Both Manchin and Sinema have expressed their unwillingness to change filibuster rules, and because the Democrats only have 50 seats, either’s opposition to the rules change would have doomed the proposal.

It’s easy to blame party leadership for their inability to corral the votes, but it’s not their fault entirely. 

American politicians are free to vote against their party, and the only things the party can really threaten is to strip a politician of committee seats or to run a primary challenge. For both senators, a primary challenge threat won’t come to fruition for years. As far as committee seats, Democrats can’t risk pushing either senator across the aisle by exiling them, as that would hand control to the Republicans.

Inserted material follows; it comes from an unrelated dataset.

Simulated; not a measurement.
{"material": "amorphous SiO₂/largely crystalline HfO₂ with an oxide layer of 50% La and 50% Nb, at 10.9×10¹⁴ cations/cm²", "family": "thinner and thicker dipole layers between amorphous silica and largely crystalline hafnia", "design": {"dopant": "La", "codopant": "Nb", "share": 50, "cations": 12}, "added_cations_1e14_per_cm2": {"La": 5.44, "Nb": 5.44}, "method": "Learned potentials made this structure. NEP89 quenched the two films, and PET-MAD relaxed them, and then, with every mass set to 25 u, melted the middle of the stack at 5000 K, held it at 3200 K for 4.5 ps, cooled it to 1400 K in 9 ps and then to 100 K, and relaxed it. r²SCAN at 500 eV (PAW, Γ point, dipole correction) then relaxed it for up to 12 steps, towards 0.12 eV/Å. Atoms tagged 0 stayed where the potentials put them, and those tagged 2 moved as one body. The undoped stacks' and crystalline oxides' values were calculated beforehand in the DFT code, with the same PAW files. A threshold shift is the vacuum step of a blank, which is the same stack with a layer of HfO₂, less this stack's. The blank's layer has as many cations as this one. What HSE06 adds to the blank is taken from a blank with eight. No cell was tested for whether bonds still join the silica to the hafnia.", "check_against_measurements": "At this dose the method failed its check. With La, Al and Y, mean shifts from the blank were 0.37 V off, where predicting no shift gives 0.29, though the three came out in the measured order. From the stack with no layer, which wasn't the check's zero, they were 0.20 V off. The measured values were interpolated or scaled from other doses, and the other elements and quantities are unchecked at this one. Measured with La alone, in other stacks: −55 mV for each 10¹⁴/cm² (Suarez-Segovia et al., IEEE Electron Device Letters), and −0.35 V from a cap of unknown dose (Sato et al., VLSI Symposium 2008). No measured shift was compared for Nb.", "limits": "There is no silicon channel, gate metal or fixed charge, and the layer was put at the interface by hand. The potentials have no explicit long-range electrostatics. PET-MAD's energies favour large dipoles more than r²SCAN's do, so it probably exaggerates differences between layers. The slab's free faces can set its gap. The melt's height is fixed by an assumed volume for each oxide, which the added thickness mostly repeats.", "note": "This is one small glass. Its step scatters from glass to glass by 0.6 to 1.2 V, depending on the layer, so only the mean of many is a prediction. A state's shares are as the DFT code divides it among the atoms, and another division would give other shares.", "zero_of_the_shifts": "The blank only adds HfO₂ to HfO₂, which should shift nothing, yet its vacuum step lies 0.41 ± 0.05 V from that of the stack with no layer, for an unknown cause. So the zero of these shifts is unsure by about that much, and those from the blank were mostly more negative than the measured ones.", "threshold_shift_of_all_cells_V": {"mean": -0.447, "standard_error": 0.075, "cells": 128, "mean_from_the_stack_with_no_layer": -0.037}, "r2SCAN": {"vacuum_step_hafnia_less_silica_eV": -0.726, "slab_gap_eV": 3.354, "highest_filled_state_shares": {"O": 0.96, "Si": 0.0, "Hf": 0.04, "La": 0.0, "Nb": 0.0}, "lowest_empty_state_shares": {"O": 0.33, "Si": 0.02, "Hf": 0.01, "La": 0.03, "Nb": 0.61}, "threshold_shift_V": -0.683, "largest_force_left_eV_per_angstrom": 0.416, "dopants": {"La": {"effective_coordination_number": 6.16, "oxygen_bond_angstrom": 2.453, "share_of_its_oxygens_on_Si": 0.23, "share_of_its_oxygens_on_Hf": 0.4}, "Nb": {"effective_coordination_number": 4.79, "oxygen_bond_angstrom": 1.931, "share_of_its_oxygens_on_Si": 0.26, "share_of_its_oxygens_on_Hf": 0.3}}, "Si_O_Si_bridges": 42, "oxygens_on_one_Si": 12, "O_O_bonds": 0}, "structure_from_the_learned_potentials": {"cell_angstrom": [10.5, 10.5, 31.0], "elements": "O O Si O O O O O O O Si O O O Si Si O O Si Si O O Si Si O O Si O Si Si O Si Si Si Si Si O Si Si O Si O Si O O O O O Si O O O O O O Si O O O O O O O Si O O Si O O O O O Hf O O Hf O O O O O Hf Hf Hf O Hf O O O O Hf O O O Hf O O Hf Hf O O O O O O O Hf O O O Hf Hf Hf O O O O O O O O Hf O O O Hf Hf Hf O Hf O Hf O O Hf O O O O Hf Hf Hf O O La O O O Nb O O Nb La O Nb O O O La O O Nb Nb O O O Nb O O O O O O La O La O O La O", "tags": "010111010010110100001001011111000111000000000101000011110111110111111000211212212211112222212211112211211212211121122121221121121222211211221221111111111111111111111111111111111111", "positions_angstrom": [[8.918, 8.432, 8.299], [4.372, 6.544, 9.744], [9.775, 1.052, 7.065], [7.972, 9.843, 9.959], [10.431, 8.107, 11.413], [5.677, 0.049, 10.938], [4.837, 8.443, 7.897], [8.754, 2.75, 12.994], [6.283, 1.078, 8.513], [0.777, 1.049, 6.478], [6.299, 5.539, 15.019], [5.702, 6.305, 5.468], [0.9, 10.378, 10.612], [6.17, 8.203, 9.927], [7.134, 6.383, 6.341], [3.164, 9.408, 17.256], [3.78, 4.45, 5.213], [2.109, 9.531, 5.353], [1.842, 8.138, 6.194], [5.511, 2.351, 7.867], [8.188, 6.764, 9.996], [2.535, 3.349, 7.167], [4.111, 5.93, 5.864], [8.492, 5.18, 10.204], [6.579, 3.515, 7.644], [0.677, 6.484, 13.251], [0.51, 1.25, 9.856], [4.394, 4.902, 11.61], [0.255, 9.656, 11.922], [7.802, 8.266, 9.501], [4.159, 5.885, 7.488], [8.142, 3.76, 7.366], [2.794, 3.078, 8.736], [9.018, 1.665, 11.781], [3.354, 5.551, 10.509], [0.486, 6.546, 11.647], [8.94, 2.442, 6.766], [2.239, 0.499, 6.051], [9.228, 8.556, 6.708], [8.087, 7.658, 5.939], [5.133, 6.892, 8.331], [8.111, 5.044, 6.341], [3.501, 2.99, 5.902], [4.367, 2.756, 8.936], [4.866, 2.257, 6.393], [10.285, 2.228, 10.941], [2.849, 6.98, 5.545], [7.182, 4.625, 11.091], [3.508, 9.333, 8.226], [3.264, 0.193, 7.332], [6.653, 6.576, 7.883], [2.259, 8.384, 7.763], [9.947, 5.4, 11.028], [2.081, 6.39, 11.159], [4.713, 0.426, 13.672], [4.962, 9.085, 10.766], [0.204, 7.961, 6.251], [2.596, 4.42, 9.634], [7.696, 1.698, 10.841], [6.271, 5.583, 13.373], [4.44, 8.385, 12.096], [4.11, 8.084, 17.442], [8.663, 4.085, 8.877], [6.886, 0.563, 10.001], [3.666, 9.496, 9.815], [9.468, 0.174, 12.317], [5.905, 4.554, 12.157], [1.84, 1.931, 9.299], [5.299, 5.757, 18.463], [9.102, 10.183, 6.456], [2.8, 1.732, 5.12], [9.939, 0.973, 8.685], [10.362, 7.885, 25.453], [3.365, 10.275, 20.351], [5.031, 2.437, 21.93], [6.861, 2.637, 25.456], [1.699, 2.454, 21.88], [1.614, 3.93, 25.827], [3.361, 1.162, 24.066], [5.161, 7.768, 22.03], [10.36, 9.137, 23.87], [3.361, 2.636, 25.454], [5.047, 0.961, 20.52], [10.319, 8.934, 21.758], [3.433, 7.449, 20.273], [8.615, 6.212, 20.432], [8.612, 1.492, 25.88], [3.361, 6.413, 24.068], [6.862, 6.412, 24.067], [8.61, 9.18, 25.828], [8.612, 5.3, 24.355], [8.613, 10.201, 22.143], [10.362, 6.414, 24.064], [1.61, 1.49, 25.878], [1.66, 0.973, 20.486], [1.923, 6.224, 18.408], [0.121, 10.16, 20.095], [10.374, 3.579, 21.682], [3.362, 7.886, 25.455], [5.111, 1.49, 25.879], [1.59, 5.008, 22.196], [1.584, 7.779, 21.952], [10.361, 1.163, 24.067], [9.667, 4.351, 15.457], [8.923, 9.086, 14.755], [5.112, 6.74, 25.88], [5.064, 6.236, 20.564], [6.86, 9.136, 23.871], [10.36, 3.887, 23.873], [8.201, 5.681, 18.428], [6.9, 8.903, 21.706], [6.903, 3.461, 21.813], [6.863, 7.885, 25.454], [6.799, 7.384, 20.169], [10.469, 7.496, 20.011], [5.107, 3.931, 25.828], [8.608, 3.932, 25.83], [10.402, 4.959, 20.167], [6.862, 1.163, 24.068], [5.1, 4.991, 22.237], [8.614, 6.74, 25.88], [5.111, 0.05, 24.355], [8.648, 2.477, 21.625], [1.56, 10.323, 22.215], [3.361, 3.886, 23.87], [3.365, 3.661, 21.809], [6.837, 4.036, 18.472], [1.61, 0.05, 24.352], [3.355, 4.933, 20.324], [5.111, 5.3, 24.355], [5.111, 9.18, 25.828], [8.61, 0.051, 24.355], [6.861, 3.885, 23.872], [0.195, 2.349, 19.844], [3.393, 8.841, 21.795], [1.609, 9.181, 25.826], [6.553, 2.408, 19.908], [9.871, 10.327, 17.142], [3.362, 9.135, 23.87], [10.362, 2.636, 25.456], [1.721, 6.301, 20.496], [1.61, 5.3, 24.355], [1.61, 6.74, 25.88], [8.671, 4.985, 22.163], [9.704, 6.813, 15.0], [2.316, 6.603, 15.715], [5.354, 2.919, 17.585], [7.077, 9.869, 16.839], [10.375, 8.715, 18.36], [3.78, 2.209, 15.432], [2.716, 9.485, 15.656], [8.463, 10.436, 15.842], [1.558, 0.88, 15.237], [10.182, 7.418, 17.105], [3.578, 2.383, 17.602], [6.876, 4.849, 20.384], [8.654, 7.705, 21.848], [4.88, 5.848, 15.688], [2.913, 7.959, 13.731], [3.869, 0.364, 17.565], [1.246, 9.627, 13.208], [8.541, 3.039, 14.846], [5.32, 1.88, 14.354], [5.693, 3.081, 12.877], [1.771, 9.308, 18.102], [7.404, 6.586, 15.568], [3.332, 6.123, 17.143], [9.669, 1.613, 15.324], [7.139, 1.411, 15.012], [6.544, 10.192, 20.132], [3.0, 4.194, 17.318], [8.462, 2.927, 17.935], [5.119, 10.303, 22.239], [0.138, 3.886, 17.954], [3.368, 2.186, 19.629], [8.554, 0.97, 19.602], [1.606, 2.045, 17.163], [6.868, 3.997, 15.354], [6.729, 7.673, 17.752], [8.605, 8.928, 18.896]]}, "structure_after_r2SCAN": {"cell_angstrom": [10.5, 10.5, 31.0], "elements": "O O Si O O O O O O O Si O O O Si Si O O Si Si O O Si Si O O Si O Si Si O Si Si Si Si Si O Si Si O Si O Si O O O O O Si O O O O O O Si O O O O O O O Si O O Si O O O O O Hf O O Hf O O O O O Hf Hf Hf O Hf O O O O Hf O O O Hf O O Hf Hf O O O O O O O Hf O O O Hf Hf Hf O O O O O O O O Hf O O O Hf Hf Hf O Hf O Hf O O Hf O O O O Hf Hf Hf O O La O O O Nb O O Nb La O Nb O O O La O O Nb Nb O O O Nb O O O O O O La O La O O La O", "tags": "010111010010110100001001011111000111000000000101000011110111110111111000211212212211112222212211112211211212211121122121221121121222211211221221111111111111111111111111111111111111", "positions_angstrom": [[8.918, 8.432, 8.299], [4.387, 6.508, 9.737], [9.775, 1.052, 7.065], [7.972, 9.812, 9.96], [10.434, 8.025, 11.242], [5.674, 0.022, 10.885], [4.837, 8.443, 7.897], [8.808, 2.626, 13.065], [6.283, 1.078, 8.513], [0.777, 1.049, 6.478], [6.301, 5.326, 14.876], [5.702, 6.305, 5.468], [0.925, 10.318, 10.502], [6.17, 8.173, 9.881], [7.134, 6.383, 6.341], [3.366, 9.054, 16.925], [3.78, 4.45, 5.213], [2.109, 9.531, 5.353], [1.842, 8.138, 6.194], [5.511, 2.351, 7.867], [8.19, 6.744, 10.003], [2.535, 3.349, 7.167], [4.111, 5.93, 5.864], [8.49, 5.155, 10.168], [6.579, 3.515, 7.644], [0.604, 6.421, 13.15], [0.52, 1.233, 9.846], [4.438, 4.841, 11.594], [0.264, 9.556, 11.777], [7.806, 8.245, 9.502], [4.159, 5.885, 7.488], [8.142, 3.76, 7.366], [2.794, 3.078, 8.736], [9.046, 1.612, 11.824], [3.396, 5.505, 10.504], [0.481, 6.488, 11.549], [8.94, 2.442, 6.766], [2.239, 0.499, 6.051], [9.228, 8.556, 6.708], [8.087, 7.658, 5.939], [5.133, 6.892, 8.331], [8.111, 5.044, 6.341], [3.501, 2.99, 5.902], [4.367, 2.756, 8.936], [4.866, 2.257, 6.393], [10.33, 2.169, 10.978], [2.849, 6.98, 5.545], [7.182, 4.539, 10.977], [3.508, 9.333, 8.226], [3.264, 0.193, 7.332], [6.653, 6.576, 7.883], [2.259, 8.384, 7.763], [9.963, 5.334, 10.946], [2.119, 6.345, 11.162], [5.129, 0.206, 13.458], [4.976, 9.056, 10.738], [0.204, 7.961, 6.251], [2.59, 4.414, 9.628], [7.734, 1.653, 10.852], [6.486, 5.451, 13.248], [4.486, 8.288, 12.036], [4.267, 7.682, 17.078], [8.663, 4.085, 8.877], [6.907, 0.551, 9.997], [3.657, 9.469, 9.814], [9.508, 0.063, 12.238], [5.964, 4.426, 12.085], [1.845, 1.928, 9.289], [5.473, 5.293, 17.941], [9.102, 10.183, 6.456], [2.8, 1.732, 5.12], [9.939, 0.973, 8.685], [10.559, 7.259, 24.93], [3.558, 9.754, 19.877], [5.265, 1.833, 21.401], [7.058, 2.011, 24.932], [1.877, 1.856, 21.394], [1.812, 3.304, 25.304], [3.559, 0.536, 23.542], [5.338, 7.166, 21.552], [10.557, 8.51, 23.346], [3.559, 2.01, 24.93], [5.254, 0.397, 19.96], [10.505, 8.37, 21.245], [3.633, 6.903, 19.758], [8.811, 5.64, 19.926], [8.809, 0.865, 25.356], [3.559, 5.787, 23.544], [7.06, 5.786, 23.544], [8.807, 8.554, 25.304], [8.809, 4.674, 23.831], [8.779, 9.61, 21.622], [10.56, 5.788, 23.54], [1.808, 0.863, 25.354], [1.836, 0.421, 19.968], [1.97, 5.672, 18.0], [0.274, 9.654, 19.631], [10.557, 2.976, 21.17], [3.559, 7.26, 24.931], [5.308, 0.864, 25.356], [1.8, 4.396, 21.696], [1.789, 7.211, 21.493], [10.558, 0.537, 23.543], [10.071, 4.034, 15.297], [8.855, 8.699, 14.477], [5.309, 6.114, 25.356], [5.26, 5.661, 20.114], [7.058, 8.509, 23.347], [10.558, 3.261, 23.35], [8.499, 5.095, 17.939], [7.097, 8.323, 21.223], [7.094, 2.886, 21.249], [7.06, 7.259, 24.931], [6.995, 6.815, 19.732], [10.691, 6.985, 19.529], [5.304, 3.304, 25.304], [8.805, 3.306, 25.306], [10.616, 4.447, 19.736], [7.059, 0.537, 23.544], [5.31, 4.371, 21.717], [8.811, 6.113, 25.356], [5.309, -0.577, 23.831], [8.825, 1.887, 21.085], [1.755, 9.736, 21.689], [3.558, 3.26, 23.346], [3.566, 3.037, 21.264], [6.99, 3.662, 17.845], [1.807, -0.576, 23.829], [3.554, 4.4, 19.841], [5.308, 4.674, 23.832], [5.308, 8.554, 25.304], [8.807, -0.575, 23.831], [7.058, 3.259, 23.348], [0.379, 1.85, 19.347], [3.591, 8.286, 21.279], [1.807, 8.554, 25.302], [6.762, 1.858, 19.297], [10.1, 9.873, 16.781], [3.559, 8.508, 23.347], [10.559, 2.01, 24.932], [1.905, 5.751, 20.083], [1.808, 4.674, 23.832], [1.807, 6.114, 25.356], [8.824, 4.381, 21.631], [9.394, 6.363, 14.709], [2.506, 6.279, 15.476], [5.555, 2.462, 16.943], [7.389, 9.835, 16.784], [10.618, 8.234, 17.891], [3.792, 1.794, 15.118], [2.924, 9.204, 15.349], [8.657, 10.147, 15.513], [1.725, 0.59, 14.774], [10.453, 7.047, 16.539], [3.761, 1.952, 17.206], [7.032, 4.304, 19.822], [8.864, 7.115, 21.355], [4.768, 5.203, 15.283], [2.871, 7.623, 13.513], [4.197, -0.092, 17.322], [1.32, 9.46, 13.0], [8.771, 2.739, 15.054], [5.521, 1.665, 14.236], [5.754, 2.976, 12.814], [1.994, 8.901, 17.791], [7.11, 6.583, 15.482], [3.515, 5.716, 16.841], [9.923, 1.203, 15.003], [7.324, 1.174, 14.836], [6.688, 9.536, 19.563], [3.104, 3.731, 17.018], [8.593, 2.435, 17.042], [5.347, 9.707, 21.699], [0.578, 3.556, 17.542], [3.59, 1.731, 19.256], [8.724, 0.391, 19.035], [1.85, 1.491, 16.904], [7.18, 3.985, 15.349], [6.734, 7.682, 17.562], [8.839, 8.381, 18.482]]}, "run_times": ["melt and quench of 2 cells with the learned potential PET-MAD, 64 runs (180 atoms): 2,250 to 5,180 s each on 4 vCPUs (AMD EPYC, Intel Xeon).", "r²SCAN relaxation, 128 runs (180 atoms): 137 to 967 s each on 16 vCPUs (AMD EPYC, Intel Xeon).", "HSE06 single point, 4 runs (180 atoms): 591 to 1,078 s each on 16 vCPUs (AMD EPYC, Intel Xeon)."]}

Changing the filibuster is a big step, and Manchin and Sinema have all the leverage, at least for now. If Democrats want to pass voting rights legislation before the midterm shuffle, they aren’t going to succeed by browbeating Manchin and Sinema until they either change their minds or feel compelled, or coerced, to action.

If the legislation is going to be passed, Manchin and Sinema need to be willing to change the filibuster rules for the legislative package on their own accord. To do so, Democrats must change their path. They need to more publicly call out Republican intrusion into the voting process, and they need to pare down their package to only the bare necessities to ensure at least somewhat fair elections in 2024. 

By exposing Republican attempts to control the voting process, Democrats can present a clear dilemma to Sinema: either the filibuster stays or our voting rights do. Right now, the fight over the package is bigger news than Republican election power-grabs. If that’s flipped, there’s a good chance that Sinema will feel compelled to action.

By slimming down the legislation, Democrats can alleviate Joe Manchin’s probable fear that if he carves out the filibuster for strong Democratic legislation, Republicans will crucify him in 2024. West Virginia is a very red state, so Manchin has to be careful to avoid offending his constituents that don’t share his party. If the package is whittled down, it gives him the ability to respond to Republican attacks with the fact that he did reduce the size and power of the eventual legislation before it was passed.

Democrats need to pass some form of voting rights protections before 2024 and ideally before the midterms in 2022. To do so, they have no other options besides whittling down their legislation to appease the most important Joe in the party–not Biden, but Manchin.